━━━━━ Extract to read

Guest researchers 2016
Dmitry Rudenko
Period of stay: 1-30 september
Contact: drudenko@inbox.ru
Dmitry Rudenko is an Associate Professor at the Department of International Economics and Business, Tyumen State University. Before joining Tyumen State University in 2012, Dmitry worked at the Tyumen State Academy of World Economy, Management and Law as a chairman of the International Economics Department. His research interests include poverty and inequality, human development, spatial development, economic geography, globalization, the Arctic. His papers have appeared in Regional Research of Russia, Mediterranean Journal of Social Sciences. Dmitry is staying at the UCRS 1-30 September.
Alaksiej Michalevic
Period of stay: 1 Sep 2016 – 31 Aug 2017
Contact: michalevic@gmail.com
Alaksiej Michalevic is a researcher and lawyer in Belarus at the Centre for Refugee Support. Mr. Michalevic holds a degree in Political Science and Law from the Belarusian State University and PhD in Social Studies from Polish Academy of Sciences. His scientific interests are EU immigration and asylum policy, post-communist transformation and international human rights law. During his stay at the UCRS he will be working on project entitled “Asylum-seekers from Countries of Eastern Partnership in Sweden and Poland: Comparative Analysis of the Decision-Making Process in Migration”.

━━━━━━━━━━

(Work order 1):
According to the text on guest researchers in 2016, in what year did Dmitry Rudenko join Tyumen State University?
(Work order 2):
List every scientific interest that the text on guest researchers in 2016 gives for Alaksiej Michalevic.

━━━━━ Listed entries

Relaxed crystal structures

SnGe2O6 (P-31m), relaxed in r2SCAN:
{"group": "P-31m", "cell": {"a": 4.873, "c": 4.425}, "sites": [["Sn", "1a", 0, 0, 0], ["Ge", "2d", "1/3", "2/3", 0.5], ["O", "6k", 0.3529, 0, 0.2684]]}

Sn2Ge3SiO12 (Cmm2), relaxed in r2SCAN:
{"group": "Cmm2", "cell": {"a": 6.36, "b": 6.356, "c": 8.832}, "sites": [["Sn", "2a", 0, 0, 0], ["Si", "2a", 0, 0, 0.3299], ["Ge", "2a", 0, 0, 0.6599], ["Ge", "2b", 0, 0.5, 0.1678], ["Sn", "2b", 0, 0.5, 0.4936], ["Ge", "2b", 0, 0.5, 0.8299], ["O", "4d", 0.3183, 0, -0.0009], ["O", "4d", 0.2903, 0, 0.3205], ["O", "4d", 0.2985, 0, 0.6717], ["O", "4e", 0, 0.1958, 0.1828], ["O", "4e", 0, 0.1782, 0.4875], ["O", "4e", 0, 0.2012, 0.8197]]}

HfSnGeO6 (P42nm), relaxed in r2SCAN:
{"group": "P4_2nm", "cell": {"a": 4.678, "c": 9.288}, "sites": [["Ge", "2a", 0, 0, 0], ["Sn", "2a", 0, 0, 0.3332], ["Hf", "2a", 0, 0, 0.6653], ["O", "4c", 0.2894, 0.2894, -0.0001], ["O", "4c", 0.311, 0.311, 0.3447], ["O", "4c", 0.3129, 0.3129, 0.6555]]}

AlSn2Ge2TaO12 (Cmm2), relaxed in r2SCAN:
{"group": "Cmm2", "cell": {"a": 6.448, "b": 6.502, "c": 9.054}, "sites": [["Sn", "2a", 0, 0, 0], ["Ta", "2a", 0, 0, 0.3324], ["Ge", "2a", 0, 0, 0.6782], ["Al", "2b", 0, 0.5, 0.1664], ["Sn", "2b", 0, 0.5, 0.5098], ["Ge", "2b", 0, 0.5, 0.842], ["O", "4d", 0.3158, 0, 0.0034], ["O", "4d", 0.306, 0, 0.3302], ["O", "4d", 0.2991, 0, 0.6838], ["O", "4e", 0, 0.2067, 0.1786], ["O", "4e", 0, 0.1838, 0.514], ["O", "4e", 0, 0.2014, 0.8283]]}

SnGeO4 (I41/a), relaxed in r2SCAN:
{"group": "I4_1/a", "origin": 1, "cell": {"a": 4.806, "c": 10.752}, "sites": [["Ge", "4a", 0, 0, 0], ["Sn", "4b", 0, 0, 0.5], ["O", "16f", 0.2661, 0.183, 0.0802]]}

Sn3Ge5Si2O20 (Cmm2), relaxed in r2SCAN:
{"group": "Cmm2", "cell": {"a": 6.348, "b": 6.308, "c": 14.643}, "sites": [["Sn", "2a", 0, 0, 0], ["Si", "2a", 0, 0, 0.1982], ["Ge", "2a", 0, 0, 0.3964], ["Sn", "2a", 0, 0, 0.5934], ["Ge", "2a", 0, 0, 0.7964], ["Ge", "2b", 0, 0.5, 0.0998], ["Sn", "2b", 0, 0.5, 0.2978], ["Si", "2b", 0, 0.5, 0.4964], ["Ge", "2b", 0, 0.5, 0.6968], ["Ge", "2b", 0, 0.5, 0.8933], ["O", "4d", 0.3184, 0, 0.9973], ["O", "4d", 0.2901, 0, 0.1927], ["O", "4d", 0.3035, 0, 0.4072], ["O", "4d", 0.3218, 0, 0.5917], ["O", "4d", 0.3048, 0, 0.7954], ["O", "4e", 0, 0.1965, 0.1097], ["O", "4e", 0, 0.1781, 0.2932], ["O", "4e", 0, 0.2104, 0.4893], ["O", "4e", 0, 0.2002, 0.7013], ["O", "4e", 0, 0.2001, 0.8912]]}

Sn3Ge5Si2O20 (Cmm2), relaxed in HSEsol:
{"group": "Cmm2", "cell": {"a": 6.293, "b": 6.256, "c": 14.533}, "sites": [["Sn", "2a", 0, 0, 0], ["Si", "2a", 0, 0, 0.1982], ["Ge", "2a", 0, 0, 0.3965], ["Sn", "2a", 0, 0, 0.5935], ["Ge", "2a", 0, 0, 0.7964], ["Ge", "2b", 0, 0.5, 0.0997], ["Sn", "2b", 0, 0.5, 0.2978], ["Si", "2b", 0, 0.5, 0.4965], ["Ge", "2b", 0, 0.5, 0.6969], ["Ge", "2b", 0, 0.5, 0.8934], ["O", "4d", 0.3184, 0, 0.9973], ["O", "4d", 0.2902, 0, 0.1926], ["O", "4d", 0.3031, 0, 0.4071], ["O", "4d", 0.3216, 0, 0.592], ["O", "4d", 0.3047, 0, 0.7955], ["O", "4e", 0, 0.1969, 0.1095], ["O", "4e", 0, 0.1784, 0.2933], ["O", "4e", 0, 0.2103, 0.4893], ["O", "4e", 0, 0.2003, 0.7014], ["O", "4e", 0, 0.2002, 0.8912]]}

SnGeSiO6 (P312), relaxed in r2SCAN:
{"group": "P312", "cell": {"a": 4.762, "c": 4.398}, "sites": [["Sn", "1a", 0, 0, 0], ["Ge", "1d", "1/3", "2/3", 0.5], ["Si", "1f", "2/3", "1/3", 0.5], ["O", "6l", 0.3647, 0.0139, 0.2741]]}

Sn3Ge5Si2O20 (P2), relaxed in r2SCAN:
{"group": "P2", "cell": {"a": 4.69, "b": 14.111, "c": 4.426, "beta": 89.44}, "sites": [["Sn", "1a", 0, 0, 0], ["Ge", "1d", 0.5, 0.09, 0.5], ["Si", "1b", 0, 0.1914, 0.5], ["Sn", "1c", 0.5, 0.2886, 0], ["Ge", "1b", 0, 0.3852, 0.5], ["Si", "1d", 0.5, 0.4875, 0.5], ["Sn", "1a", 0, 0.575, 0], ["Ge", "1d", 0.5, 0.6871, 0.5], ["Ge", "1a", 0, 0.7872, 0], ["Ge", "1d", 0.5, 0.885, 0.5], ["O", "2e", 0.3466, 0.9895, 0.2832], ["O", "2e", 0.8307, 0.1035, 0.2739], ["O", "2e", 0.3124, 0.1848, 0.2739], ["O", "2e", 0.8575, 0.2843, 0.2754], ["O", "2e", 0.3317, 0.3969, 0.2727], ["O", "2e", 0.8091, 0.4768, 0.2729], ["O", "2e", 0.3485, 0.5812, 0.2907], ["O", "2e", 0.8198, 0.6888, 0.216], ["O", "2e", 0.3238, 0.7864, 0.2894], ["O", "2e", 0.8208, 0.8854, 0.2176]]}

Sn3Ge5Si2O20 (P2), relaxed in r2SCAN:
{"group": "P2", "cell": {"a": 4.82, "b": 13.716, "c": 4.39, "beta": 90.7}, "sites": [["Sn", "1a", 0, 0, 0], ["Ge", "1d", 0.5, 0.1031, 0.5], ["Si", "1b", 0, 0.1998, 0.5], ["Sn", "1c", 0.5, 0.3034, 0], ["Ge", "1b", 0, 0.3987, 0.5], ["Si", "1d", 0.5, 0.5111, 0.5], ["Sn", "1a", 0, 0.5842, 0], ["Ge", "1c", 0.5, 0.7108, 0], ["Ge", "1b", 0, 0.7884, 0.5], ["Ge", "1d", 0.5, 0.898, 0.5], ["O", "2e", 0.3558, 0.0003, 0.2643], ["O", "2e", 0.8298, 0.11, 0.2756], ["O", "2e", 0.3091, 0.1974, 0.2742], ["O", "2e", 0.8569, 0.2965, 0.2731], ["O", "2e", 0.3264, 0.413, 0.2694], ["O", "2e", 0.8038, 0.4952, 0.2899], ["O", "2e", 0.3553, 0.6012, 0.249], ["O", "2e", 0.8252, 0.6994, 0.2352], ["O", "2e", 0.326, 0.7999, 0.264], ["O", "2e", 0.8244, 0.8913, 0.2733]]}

━━━━━━━━━━

(Task result 1):
2012

(Task result 2):
- EU immigration and asylum policy
- post-communist transformation
- international human rights law